Give back, word for word, only the lines from the one containing "According to BLYP, Co₂GeLaP" to the end of the listing below.

** Data listing **
○ ○ ○ ○ ○ ○ ○
Calculated properties

At the r2SCAN meta-GGA level, Al₂AsGa₂N₃ in P3m1 (under an applied pressure of 5 GPa) shows a density of states within about 0.2 eV of the Fermi level of 0.132 states/eV per atom.
According to LDA (VWN), V2S in P4/nmm has a density of states within about 0.2 eV of the Fermi level of 0.738 states/eV per atom.
According to HSE06 hybrid DFT, Ba₄MgSn in P4/mmm has a density of states within about 0.2 eV of the Fermi level of 0.573 states/eV per atom.
At the rVV10 level, Hf2SnS4TeSe in Cm shows a density of states within about 0.2 eV of the Fermi level of 0.243 states/eV per atom.
At the WC level, AgAuSc in I4mm shows a density of states within about 0.2 eV of the Fermi level of 0.378 states/eV per atom and a mean Fermi velocity of 5.362 10⁵ m/s.
At the HSEsol level, Al₄N₃P in P3m1 shows a density of states within about 0.2 eV of the Fermi level of 0.019 states/eV per atom, a shear modulus (Hill average) of 87.15 GPa, a Young's modulus (Hill average) of 222.2 GPa, an elastic constant C11 of 292.8 GPa, an elastic constant C12 of 98.02 GPa and an elastic constant C13 of 97.47 GPa.
At the HSE06 hybrid DFT level, TiW in P4/nmm shows a density of states within about 0.2 eV of the Fermi level of 0.953 states/eV per atom and a mean Fermi velocity of 3.912 10⁵ m/s.
According to r2SCAN meta-GGA, Ni3Zn3Ge in R-3m (remark: doubtful) has a density of states within about 0.2 eV of the Fermi level of 0.476 states/eV per atom.
According to DFT (PBEsol), Cu₂TiZn in Fm3̄m has a density of states within about 0.2 eV of the Fermi level of 0.413 states/eV per atom, a mean Fermi velocity of 4.409 10⁵ m/s, a shear modulus (Hill average) of 58.38 GPa, a Young's modulus (Hill average) of 154.8 GPa, an elastic constant C11 of 178.0 GPa and an elastic constant C12 of 132.9 GPa.
According to DFT-LDA, BaGeMn in P4/nmm has a density of states within about 0.2 eV of the Fermi level of 1.131 states/eV per atom, a spin polarisation near the Fermi level of -39.97 % and a largest spin moment on one atom of 3.181 μB. When it is measured, the ordered moment is 3.7 μB (for Mn, by neutron diffraction).
According to BLYP, Co₂GeLaP in I4mm has a density of states within about 0.2 eV of the Fermi level of 0.622 states/eV per atom, a spin polarisation near the Fermi level of 10.36 % and a largest spin moment on one atom of 0.718 μB.
According to DFT (PBEsol), BAs in Fm-3m has a density of states within about 0.2 eV of the Fermi level of 0.386 states/eV per atom, a mean Fermi velocity of 12.34 10⁵ m/s and an energy relative to the zinc blende structure of 836.7 meV/atom.
At the revTPSS level, Al₅Mo₃ in Cmmm shows a density of states within about 0.2 eV of the Fermi level of 0.663 states/eV per atom.
At the HSE06 hybrid DFT level, AlGaSc in P6₃/mmc (lattice parameters set to MgScGa values) shows a density of states within about 0.2 eV of the Fermi level of 0.564 states/eV per atom.
According to vdW-DF, AuCuMgSc in F4̄3m has a density of states within about 0.2 eV of the Fermi level of 0.649 states/eV per atom and a mean Fermi velocity of 5.374 10⁵ m/s.
According to HSE06 hybrid DFT, ZrNb3C2N2 in P4/mmm has a density of states within about 0.2 eV of the Fermi level of 0.351 states/eV per atom.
○ ○ ○ ○ ○ ○ ○
** Task output **
According to BLYP, Co₂GeLaP in I4mm has a density of states within about 0.2 eV of the Fermi level of 0.622 states/eV per atom, a spin polarisation near the Fermi level of 10.36 % and a largest spin moment on one atom of 0.718 μB.
According to DFT (PBEsol), BAs in Fm-3m has a density of states within about 0.2 eV of the Fermi level of 0.386 states/eV per atom, a mean Fermi velocity of 12.34 10⁵ m/s and an energy relative to the zinc blende structure of 836.7 meV/atom.
At the revTPSS level, Al₅Mo₃ in Cmmm shows a density of states within about 0.2 eV of the Fermi level of 0.663 states/eV per atom.
At the HSE06 hybrid DFT level, AlGaSc in P6₃/mmc (lattice parameters set to MgScGa values) shows a density of states within about 0.2 eV of the Fermi level of 0.564 states/eV per atom.
According to vdW-DF, AuCuMgSc in F4̄3m has a density of states within about 0.2 eV of the Fermi level of 0.649 states/eV per atom and a mean Fermi velocity of 5.374 10⁵ m/s.
According to HSE06 hybrid DFT, ZrNb3C2N2 in P4/mmm has a density of states within about 0.2 eV of the Fermi level of 0.351 states/eV per atom.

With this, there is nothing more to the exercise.